PASSAGE –
The Royals went 10-19 in May, thanks in large part to an offense that was among the worst in the American League. The pitching staff, after a flaming hot start however, was not blameless either, as Royal hurlers have struggled for well over a month now. While overall the team's pitching numbers have been trending downward for a long time, the Royals nevertheless posted a slightly better monthly ERA in May (4.41) than they did in April (4.78).
Before looking at the May splits, it's worthwhile to take a look at the starter/bullpen breakdowns for the entire season.

WORK ORDER –
Answer these questions from the passage about the Royals.
1. What record did the Royals post in May?
2. What was the team's ERA in April?
3. What breakdowns does the passage say are worth looking at before the May splits?

DATASET SECTION –
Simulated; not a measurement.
{"material": "amorphous In₇₁Zn₂₉ oxide", "nominal_atomic_percent": {"In": 30.15, "O": 57.54, "Zn": 12.31}, "how_its_cells_were_made": "The learned potential PET-MAD-S 1.6 cooled 6 melts of about 99 atoms (starting temperature 3100 to 3400 K) at 68 to 210 K/ps, with its pressure corrected to DFT's, to 45% of their starting temperature, and then to 300 K in a few ps. VASP, in r²SCAN+rVV10 without spin, then relaxed each glass's atoms and volume at 0 K. Springs kept the hot anions from pairing. So fast a quench leaves more disorder than a real glass has, and the composition may really crystallise or unmix.", "cells": 6, "density": {"method": "The volume that VASP's r²SCAN+rVV10 gave after the learned potential's quench.", "known_error": "It was 4% from the measured density (root mean square) in 45 oxide glasses and dense films.", "g_per_cm3": 6.62}, "thermal_conductivity": {"method": "Calculated by the harmonic theory of Allen and Feldman, in r²SCAN+rVV10 without spin, by our plane-wave PAW DFT code. That relaxed each cell's atoms again at its volume, to 0.003 eV/Å, and found its force constants by perturbation theory, at 500 eV and Γ. They were interpolated to 4×4×4 wavevectors, with the long-ranged forces of the Born charges. A mode's diffusivity sums its couplings to the others by the heat flux, and we gave that sum's delta function a Gaussian's standard deviation of 0.95 to 1 meV, which is four spacings of the lower half of the modes. The modes have Bose–Einstein statistics, and the structure is frozen at every temperature. Anharmonicity, the long free paths of sound waves, any electrons' heat and a film's interfaces are left out.", "known_error": "It usually reads low, and it failed its check on films. For about 55 bulk oxide glasses at room temperature, it gave a median 0.8 of the measured value, and 0.65 to 1.1 for eight in ten. About a quarter of those were measured as diffusivities, which we multiplied by our own heat capacities. For 19 oxide and nitride films the median was 0.8 too, but that range was 0.5 to 1.6, and it predicted the changes between one laboratory's films no better than assuming none. In–Zn and In–Ga–Zn oxides read 0.45 to 0.75, and no oxide of Hf or Zr could be checked. Other temperatures are nearly unchecked, and the cold values can be much lower still, as Si₃N₄'s was at 100 K.", "numerical_tests": "In tests on three to fourteen oxide cells each, other k-points, a higher cutoff or HSE06 moved the value at 300 K by under 2%. Twice the atoms moved Al₂O₃'s by 2%, and SiO₂'s by −1 ± 8%. VASP's force constants, with our own sum, agreed within 3% in two cells.", "cautions": ["Some of these results are doubtful; see the notes after them."], "at_300_k_w_per_m_k": 0.816, "its_standard_error_over_the_cells": 0.02, "by_cell_at_300_k_w_per_m_k": {"1": 0.827, "2": 0.787, "3": 0.883, "4": 0.819, "5": 0.799, "6": 0.778}, "thermal_diffusivity_at_300_k_mm2_per_s": 0.319, "by_temperature_w_per_m_k": {"100 K": 0.471, "150 K": 0.612, "200 K": 0.707, "250 K": 0.772, "300 K": 0.816, "400 K": 0.867, "500 K": 0.895, "600 K": 0.911}, "notes_on_the_results": {"cautions": ["In cell 1, the Bragg reflections are near or over our limit for a glass, so there may be some crystalline order.", "In cell 4, some interpolated modes away from Γ are imaginary, and are left out."]}}, "minimum_thermal_conductivity": {"method": "Cahill and Pohl's formula, for comparison, with the speeds of sound from Voigt's averages of VASP's r²SCAN+rVV10 elastic constants. For those a learned potential proposed how the ions follow a strain.", "known_error": "For about 75 oxides and nitrides, the value at 300 K was a median 1.0 times the measured one, and 0.7 to 1.6 for eight in ten. Such cells' Young's moduli average about a fifth under the measured ones, so the speeds are probably a tenth low.", "longitudinal_and_transverse_speeds_km_per_s": [4.95, 2.42], "at_300_k_w_per_m_k": 0.88, "at_high_temperature_w_per_m_k": 0.98}, "thermodynamics": {"method": "Our harmonic sums over the same r²SCAN+rVV10 modes of our DFT code, at constant volume.", "known_error": "They weren't checked against measurements. They leave out anharmonicity, expansion, the glass transition and the configurational entropy.", "heat_capacity_j_per_g_k": {"100 K": 0.179, "150 K": 0.257, "200 K": 0.316, "250 K": 0.357, "300 K": 0.386, "400 K": 0.421, "500 K": 0.441, "600 K": 0.452}, "vibrational_entropy_at_300_k_j_per_k_and_mole_of_atoms": 22.9, "zero_point_energy_mev_per_atom": 58.6}, "vibrations": {"method": "Our sums over the same harmonic r²SCAN+rVV10 modes and Allen–Feldman diffusivities of our DFT code, with the cells pooled. A participation ratio is 1 where all atoms share a mode's energy equally.", "known_error": "They weren't checked against measurements. In four cells of various glasses, VASP's wavenumbers agreed within about 5 cm⁻¹ (root mean square). So small a cell describes the lowest band poorly, and overstates a localised mode's participation ratio.", "columns": ["per cent of the modes", "their mean diffusivity in mm²/s", "per cent of the conductivity at 300 K", "their mean participation ratio at Γ", "per cent of the infrared intensity at Γ, by the Born charges of every cell"], "by_wavenumber_per_cm": {"0 to 50": [2.1, 0.837, 6.9, 0.2, 0.3], "50 to 100": [10.3, 0.463, 18.4, 0.3, 1.2], "100 to 150": [13.4, 0.409, 20.8, 0.32, 2.1], "150 to 200": [9.9, 0.38, 13.9, 0.36, 4.0], "200 to 250": [8.3, 0.251, 7.4, 0.35, 5.5], "250 to 300": [6.9, 0.171, 4.0, 0.3, 10.1], "300 to 350": [6.8, 0.223, 4.9, 0.27, 14.6], "350 to 400": [6.8, 0.26, 5.3, 0.27, 19.8], "400 to 450": [7.2, 0.281, 5.6, 0.28, 18.0], "450 to 500": [7.4, 0.27, 5.1, 0.28, 9.7], "500 to 550": [6.8, 0.236, 3.8, 0.27, 6.2], "550 to 600": [6.4, 0.187, 2.6, 0.21, 4.0], "600 to 650": [4.8, 0.119, 1.1, 0.14, 2.6], "650 to 700": [2.7, 0.057, 0.3, 0.07, 1.7], "700 to 750": [0.2, 0.031, 0.0, 0.05, 0.1], "750 to 800": [0.1, 0.0, 0.0, 0.02, 0.0]}}, "dielectric_response": {"method": "Perturbation theory in r²SCAN+rVV10 by our DFT code, on a shifted 2×2×2 mesh, with the ions' part from the harmonic modes at Γ. One soft mode can dominate that part in a cell, so these are medians over every cell.", "known_error": "These weren't themselves checked against measurements. In 356 oxide cells both constants were a median 2% above those of a method in VASP, whose static constant erred by about 25% against measured oxides. That one was 1.6 to 1.8 times too high for five of nine films with much La or Zr, and only 0.4 to 0.6 of the four highest measured constants, those of Nb₂O₅, SrTa₂O₆, LaLuO₃ and a bismuth borate.", "electronic_dielectric_constant": 4.56, "static_dielectric_constant": 15.9, "mean_born_charges_e": {"In": 3.24, "O": -2.15, "Zn": 2.14}}, "notes_on_the_results": {"remarks": ["2 of the 6 melts showed Bragg peaks at first, and ended amorphous only when cooled again, faster."]}, "run_times": ["r²SCAN+rVV10 relaxation, perturbation theory with a field and Allen–Feldman sums in our DFT code, 6 runs (99 to 101 atoms): 637 to 935 s each on 16 vCPUs (AMD EPYC)."]}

EXPECTED OUTPUT –
1. 10-19
2. 4.78
3. The starter/bullpen breakdowns for the entire season